What is the Consumer Buying Process?
With any decent marketing strategy or campaign, it’s wise to take the whole purchasing process and examine it from the point of view of the consumer. Why? While you can make assumptions about what may or may not work, being informed and knowledgeable about the process – and how people get to the point where they are ready to commit and make a purchase – is essential to understanding the way your customers think. Once you have that information, you can design a process and strategy that not only appeals to the right people but nearly guarantees that they make the decision to buy what you are offering.
What is the difference between the consumer buying process and your sales process?
For many salespeople or marketers, there is a misconception that the consumer buying process and the sales process are one and the same. This simply isn’t the case. While the buying process can, and should, impact the direction of the sales process, one is about what the customer experiences while trying to make a choice and the other is how to reach that individual and sway them to commit to the product or service. Without a full understanding of the current buying process, sales will fail to close as often as they could.

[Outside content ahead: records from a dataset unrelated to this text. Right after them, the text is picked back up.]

{"formula": "Al2AsGa4P4Sb", "sg": "Cmmm, No. 65", "xc": "DFT-LDA", "density of states N(E) averaged over approximately EF ± 0.4 eV [states/eV per atom]": 0.456}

Computed values

compound; space group; experimental value; functional; ΔE_f [eV atom⁻¹]
CaO₅Sr₄; #166; -; HSE06; -2.79
Be₂CoTi; #216; -; r²SCAN; -0.19
Li₄NdPt₂; #136; -; GGA-PBEsol; -0.52
Sr2Fe2O5; Pnma; Sr2Fe2O5 (Ima2): formation enthalpy -509.6 kcal/mol (298 K); r²SCAN+U; -2.42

Consumer Buying Process Breakdown
Currently, the consumer buying process includes six steps.
- First, the consumer must identify a problem that requires a solution. This is the first step of any purchasing decision. Marketers skilled in creating a problem for the consumer and then engaging the individual by offering an attractive solution take control of the situation instead of waiting for the public to identify the problem on their own.

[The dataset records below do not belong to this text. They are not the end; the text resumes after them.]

compound, symmetry, theory, result
Ra2CeAg5S6 (radium cerium silver sulfide), C2/m, r²SCAN, Ce-projected spin moment magnitude from a calculation with spin-orbit coupling 1.00 Bohr magnetons
MnScIrO6, P-31c, r2SCAN+U, Mn-projected spin moment magnitude from a calculation with spin-orbit coupling 2.94 Bohr magnetons; Ir-projected spin moment magnitude from a calculation with spin-orbit coupling 0.70 Bohr magnetons; O-projected spin moment magnitude from a calculation with spin-orbit coupling 0.17 Bohr magnetons; net μ_spin (SOC) 1.30 μB per formula unit
Cs3La2NpSe6 (cesium lanthanum neptunium selenide), C2/m, r2SCAN+rVV10, Np-projected spin moment magnitude from a calculation with spin-orbit coupling 3.61 Bohr magnetons
Li3AgPu2Se6 (lithium silver plutonium selenide), C2/m, r²SCAN, Pu-projected spin moment magnitude from a calculation with spin-orbit coupling 4.03 Bohr magnetons
HfTi2Sn intermetallic, Cmcm, r²SCAN, Ti-projected spin moment magnitude from a calculation with spin-orbit coupling 0.72 Bohr magnetons
Tl3LaPu2Se6, C2/m, r2SCAN+rVV10, Pu-projected spin moment magnitude from a calculation with spin-orbit coupling 4.65 Bohr magnetons
Pb2MgPuO8 (lead magnesium plutonium oxide), Cmmm, r²SCAN, Pu-projected spin moment magnitude from a calculation with spin-orbit coupling 1.84 Bohr magnetons
TlIn2TiBr6 (thallium indium titanium bromide), P-1, r2SCAN+U+rVV10, Ti-projected spin moment magnitude from a calculation with spin-orbit coupling 0.88 Bohr magnetons; net μ_spin (SOC) 1.00 μB per formula unit
Rb3Ca2NpO6 (rubidium calcium neptunium oxide), C2/m, r²SCAN, Np-projected spin moment magnitude from a calculation with spin-orbit coupling 1.70 Bohr magnetons; net μ_spin (SOC) 1.87 μB per formula unit
Na2PuBr5 (sodium plutonium bromide), Cmcm, r2SCAN+U, Pu-projected spin moment magnitude from a calculation with spin-orbit coupling 4.62 Bohr magnetons; net μ_spin (SOC) 4.86 μB per formula unit
Ni2Pt3Ge (nickel platinum germanide), Cmmm, r²SCAN, Pt-projected spin moment magnitude from a calculation with spin-orbit coupling 0.14 Bohr magnetons
AcScNpO6, P-31c, r2SCAN+U, Np-projected spin moment magnitude from a calculation with spin-orbit coupling 0.97 Bohr magnetons; net μ_spin (SOC) 0.94 μB per formula unit
PuOF2, C2/c, r2SCAN+U, Pu-projected spin moment magnitude from a calculation with spin-orbit coupling 3.41 Bohr magnetons; net μ_spin (SOC) 3.85 μB per formula unit
UPt5, F-43m, r²SCAN, U-projected spin moment magnitude from a calculation with spin-orbit coupling 1.43 Bohr magnetons
ZrNiPtZn intermetallic, I-4m2, r²SCAN, Ni-projected spin moment magnitude from a calculation with spin-orbit coupling 0.32 Bohr magnetons
PbFeCr2F8 (lead iron chromium fluoride), P-1, r2SCAN+U, Fe-projected spin moment magnitude from a calculation with spin-orbit coupling 3.48 Bohr magnetons; Cr-projected spin moment magnitude from a calculation with spin-orbit coupling 3.05 Bohr magnetons; net μ_spin (SOC) 4.00 μB per formula unit
La3FeAu intermetallic, C2/m, r²SCAN, La-projected spin moment magnitude from a calculation with spin-orbit coupling 0.17 Bohr magnetons; Fe-projected spin moment magnitude from a calculation with spin-orbit coupling 2.51 Bohr magnetons
AcPuSe2, R-3m, r2SCAN+rVV10, Pu-projected spin moment magnitude from a calculation with spin-orbit coupling 4.98 Bohr magnetons; net μ_spin (SOC) 5.56 μB per formula unit
EuCm3V4O16, C222, r²SCAN, Eu-projected spin moment magnitude from a calculation with spin-orbit coupling 5.99 Bohr magnetons; magnitude of the Cm spin magnetic moment with spin-orbit coupling 6.22 Bohr magnetons; net μ_spin (SOC) 12.85 μB per formula unit
TaFe2Ir intermetallic, P4/mmm, r²SCAN, Fe-projected spin moment magnitude from a calculation with spin-orbit coupling 2.36 Bohr magnetons
Fe2IrSi (iron iridium silicide), Immm, r²SCAN, Fe-projected spin moment magnitude from a calculation with spin-orbit coupling 2.79 Bohr magnetons; Ir-projected spin moment magnitude from a calculation with spin-orbit coupling 0.24 Bohr magnetons; net μ_spin (SOC) 5.52 μB per formula unit
Ca2AgOsO6 (calcium silver osmium oxide), R3, r²SCAN, Os-projected spin moment magnitude from a calculation with spin-orbit coupling 0.43 Bohr magnetons; net μ_spin (SOC) 0.92 μB per formula unit
ThIr3B2 (thorium iridium boride), P6/mmm, r²SCAN, Th-projected spin moment magnitude from a calculation with spin-orbit coupling 0.14 Bohr magnetons
V6FePt, Pm-3, r²SCAN, Fe-projected spin moment magnitude from a calculation with spin-orbit coupling 2.04 Bohr magnetons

- The second step involves research. Most individuals will not immediately jump into buying an item without looking into the options available first. Establishing credibility online for your business, and your products, is the way to stand out during this phase.
- Next, they are going to check out your competition. What are the alternatives available? Can they find a similar product or service – of equal quality and credibility – but at a much better price? If so, you’ve got your work cut out for you in terms of either changing your pricing structure or increasing your marketing to establish that your offering outshines all other alternatives.

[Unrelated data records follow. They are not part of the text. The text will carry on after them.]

Task: estimate the ωB97M-V//ωB97X-D3(BJ) result for gaseous RuOBr (name: bromooxoruthenium) (remark: a ground state's spin is unsure; lacks the spin-orbit correction).
Answer: contribution of ruthenium 4d atomic orbitals to the molecular orbital that loses an electron on vertical ionization 43 %, contribution of oxygen 2p atomic orbitals to the molecular orbital that loses an electron on vertical ionization 25 %, contribution of ruthenium 5s atomic orbitals to the molecular orbital that loses an electron on vertical ionization 21 %, contribution of bromine 4p atomic orbitals to the molecular orbital that loses an electron on vertical ionization 7 %, hole-orbital weight outside the occupied free-atom shells (vertical ionization) 5 % and √⟨r²⟩ of the orbital emptied upon vertical ionization 1.5 angstrom

Q: What does ωB97M-V//ωB97X-D3(BJ) give for gaseous Ru(CO)3(PF3) (name: tricarbonyl(trifluorophosphine)ruthenium)?
A: The contribution of ruthenium 4d atomic orbitals to the molecular orbital that loses an electron on vertical ionization is 61 %, the contribution of carbon 2p atomic orbitals to the molecular orbital that loses an electron on vertical ionization is 12 %, the contribution of oxygen 2p atomic orbitals to the molecular orbital that loses an electron on vertical ionization is 9 %, the contribution of phosphorus 3p atomic orbitals to the molecular orbital that loses an electron on vertical ionization is 5 %, the contribution of phosphorus 3s atomic orbitals to the molecular orbital that loses an electron on vertical ionization is 4 % and the √⟨r²⟩ of the orbital emptied upon vertical ionization is 1.7 angstrom.

Q: What does ωB97M-V//ωB97X-D3(BJ) give for gaseous RuHF2 (name: difluorohydridoruthenium)?
A: The contribution of ruthenium 4d atomic orbitals to the molecular orbital that loses an electron on vertical ionization is 99 % and the √⟨r²⟩ of the orbital emptied upon vertical ionization is 1.0 angstrom.

Task: estimate the ωB97M-V//ωB97X-D3(BJ) result for gaseous Ru(OAc) (name: (acetato)ruthenium).
Answer: contribution of ruthenium 4d atomic orbitals to the molecular orbital that loses an electron on vertical ionization 96 % and √⟨r²⟩ of the orbital emptied upon vertical ionization 1.1 angstrom

Task: estimate the ωB97M-V//ωB97X-D3(BJ) result for gaseous Ru(chd) (name: (1,3-cyclohexadiene)ruthenium).
Answer: contribution of ruthenium 4d atomic orbitals to the molecular orbital that loses an electron on vertical ionization 93 % and √⟨r²⟩ of the orbital emptied upon vertical ionization 1.2 angstrom

Q: What does ωB97M-V//ωB97X-D3(BJ) give for gaseous Ru(CO) (name: carbonylruthenium)?
A: The contribution of ruthenium 4d atomic orbitals to the molecular orbital that loses an electron on vertical ionization is 100 % and the √⟨r²⟩ of the orbital emptied upon vertical ionization is 1.1 angstrom.

Q: What does ωB97M-V//ωB97X-D3(BJ) give for gaseous Ru(O)H (name: hydridooxoruthenium)?
A: The contribution of ruthenium 4d atomic orbitals to the molecular orbital that loses an electron on vertical ionization is 46 %, the contribution of oxygen 2p atomic orbitals to the molecular orbital that loses an electron on vertical ionization is 24 %, the contribution of ruthenium 5s atomic orbitals to the molecular orbital that loses an electron on vertical ionization is 24 %, the hole-orbital weight outside the occupied free-atom shells (vertical ionization) is 4 % and the √⟨r²⟩ of the orbital emptied upon vertical ionization is 1.4 angstrom.

Task: estimate the ωB97M-V//ωB97X-D3(BJ) result for gaseous Ru(CO)2(PMe3) (name: dicarbonyl(trimethylphosphine)ruthenium).
Answer: contribution of ruthenium 4d atomic orbitals to the molecular orbital that loses an electron on vertical ionization 80 %, contribution of ruthenium 5s atomic orbitals to the molecular orbital that loses an electron on vertical ionization 16 % and √⟨r²⟩ of the orbital emptied upon vertical ionization 1.3 angstrom

Q: What does ωB97M-V//ωB97X-D3(BJ) give for gaseous RuH(PF3) (name: hydrido(trifluorophosphine)ruthenium)?
A: The contribution of ruthenium 4d atomic orbitals to the molecular orbital that loses an electron on vertical ionization is 100 % and the √⟨r²⟩ of the orbital emptied upon vertical ionization is 1.1 angstrom.

Task: estimate the ωB97M-V//ωB97X-D3(BJ) result for gaseous RuHCl3 (name: trichlorohydridoruthenium) (remark: a ground state's spin is unsure).
Answer: contribution of ruthenium 4d atomic orbitals to the molecular orbital that loses an electron on vertical ionization 66 %, contribution of chlorine 3p atomic orbitals to the molecular orbital that loses an electron on vertical ionization 33 % and √⟨r²⟩ of the orbital emptied upon vertical ionization 1.6 angstrom

Task: estimate the ωB97M-V//ωB97X-D3(BJ) result for gaseous Ru(C2H4)(CO)3 (name: tricarbonyl(ethylene)ruthenium).
Answer: contribution of ruthenium 4d atomic orbitals to the molecular orbital that loses an electron on vertical ionization 52 %, contribution of carbon 2p atomic orbitals to the molecular orbital that loses an electron on vertical ionization 26 %, contribution of oxygen 2p atomic orbitals to the molecular orbital that loses an electron on vertical ionization 11 %, contribution of carbon 2s atomic orbitals to the molecular orbital that loses an electron on vertical ionization 7 % and √⟨r²⟩ of the orbital emptied upon vertical ionization 1.8 angstrom

Task: estimate the ωB97M-V//ωB97X-D3(BJ) result for gaseous Ru(EtCp)(CO) (name: carbonyl(ethylcyclopentadienyl)ruthenium).
Answer: contribution of ruthenium 4d atomic orbitals to the molecular orbital that loses an electron on vertical ionization 52 %, contribution of carbon 2p atomic orbitals to the molecular orbital that loses an electron on vertical ionization 41 %, contribution of oxygen 2p atomic orbitals to the molecular orbital that loses an electron on vertical ionization 4 % and √⟨r²⟩ of the orbital emptied upon vertical ionization 1.8 angstrom

Q: What does ωB97M-V//ωB97X-D3(BJ) give for gaseous Ru(CO)4(PMe3) (name: tetracarbonyl(trimethylphosphine)ruthenium)?
A: The contribution of ruthenium 4d atomic orbitals to the molecular orbital that loses an electron on vertical ionization is 48 %, the contribution of carbon 2p atomic orbitals to the molecular orbital that loses an electron on vertical ionization is 21 %, the contribution of oxygen 2p atomic orbitals to the molecular orbital that loses an electron on vertical ionization is 16 %, the contribution of carbon 2s atomic orbitals to the molecular orbital that loses an electron on vertical ionization is 10 %, the hole-orbital weight outside the occupied free-atom shells (vertical ionization) is 5 % and the √⟨r²⟩ of the orbital emptied upon vertical ionization is 1.8 angstrom.

Task: estimate the ωB97M-V//ωB97X-D3(BJ) result for gaseous Ru(EtCp)(CO)2 (name: dicarbonyl(ethylcyclopentadienyl)ruthenium).
Answer: contribution of ruthenium 4d atomic orbitals to the molecular orbital that loses an electron on vertical ionization 42 %, contribution of carbon 2p atomic orbitals to the molecular orbital that loses an electron on vertical ionization 40 %, contribution of ruthenium 5s atomic orbitals to the molecular orbital that loses an electron on vertical ionization 7 %, contribution of oxygen 2p atomic orbitals to the molecular orbital that loses an electron on vertical ionization 7 % and √⟨r²⟩ of the orbital emptied upon vertical ionization 1.9 angstrom

Task: estimate the ωB97M-V//ωB97X-D3(BJ) result for gaseous Ru(CO)3(thf) (name: tricarbonyl(tetrahydrofuran)ruthenium).
Answer: contribution of ruthenium 4d atomic orbitals to the molecular orbital that loses an electron on vertical ionization 76 %, contribution of ruthenium 5s atomic orbitals to the molecular orbital that loses an electron on vertical ionization 8 %, contribution of carbon 2p atomic orbitals to the molecular orbital that loses an electron on vertical ionization 7 %, contribution of oxygen 2p atomic orbitals to the molecular orbital that loses an electron on vertical ionization 6 % and √⟨r²⟩ of the orbital emptied upon vertical ionization 1.4 angstrom

Q: What does ωB97M-V//ωB97X-D3(BJ) give for gaseous RuCl3(OH) (name: trichloro(hydroxo)ruthenium)?
A: The contribution of ruthenium 4d atomic orbitals to the molecular orbital that loses an electron on vertical ionization is 58 %, the contribution of chlorine 3p atomic orbitals to the molecular orbital that loses an electron on vertical ionization is 38 % and the √⟨r²⟩ of the orbital emptied upon vertical ionization is 1.7 angstrom.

- Fourth, it’s time to make a choice. If they aren’t already sold at this point, reminders or retargeting might be needed. If the item is just sitting in a shopping cart without completing the payment cycle – something is keeping that consumer from biting the bullet and buying the item. This step is crucial because if they walk away, it’s going to make even more work to bring them back and convince them to buy.
- Now it’s time to make a purchase. You are almost in the clear, but not yet. Is your purchasing process simple, clear, and easy to use? Are you shipping options attractive? Taxes and fees? Is the website easy to use? Any of these factors can stop the purchase altogether. Be certain your process is straightforward and easy to use.
- Lastly, you’ve gotten the sale. Congratulations! You might think you are done and ready to move on to the next sale, but you aren’t done yet. Customer loyalty is at stake. Are they happy with their purchase? Do they feel appreciated? Have you convinced the consumer that buying from you is worthwhile? What will they say online about you?
What works in 2017 will most likely be ineffective in 2020, so staying on top of changing trends in ecommerce, payment processing, marketing, and shopping is critical. Currently, the top three factors weighed from most shopping when it comes time to make a buying decision are price, shipping cost and delivery options, and discount opportunities.
According to the Bright Local 2016 Local Consumer Review Survey, 84% of people trust online reviews as much as they do personal recommendations from friends or family members. A company’s online reputation and presence is now playing a big role in the decision making process. You can pretty much count on the fact that your customers are researching you, your company, and your products online before they make a final choice.
Don’t forget social media. As more platforms become shopper friendly, social media will play an even larger role in the consumer purchasing process. Right now 23% of shoppers admit that they are influenced by social recommendations and reviews on social platforms.
Time to decide
Ecommerce sites have picked up on the fact that most consumers won’t make a purchasing decision the first time they encounter an item they might be interested in. They attempt to counter this problem by sending notifications and reminders to potential buyers about an item that was previously considered online.
Online shopping trends
A whopping 96% of shoppers in the US have purchased something online at least once. In fact, according to Big Commerce, 51% of Americans prefer to do their shopping online.
Every year new technology arrives on the scene that changes the consumer buying process. The increased popularity of mobile, combined with new payment options, and online research avenues make the current buying process drastically different than it was even 5 years ago. Business should stay on top of current online shopping trends and then modify their sales process appropriately.
In order to stay on top of how consumers shop, it’s vital that companies examine all of these factors and then adapt their approach to achieve the best possible returns on their sales strategy.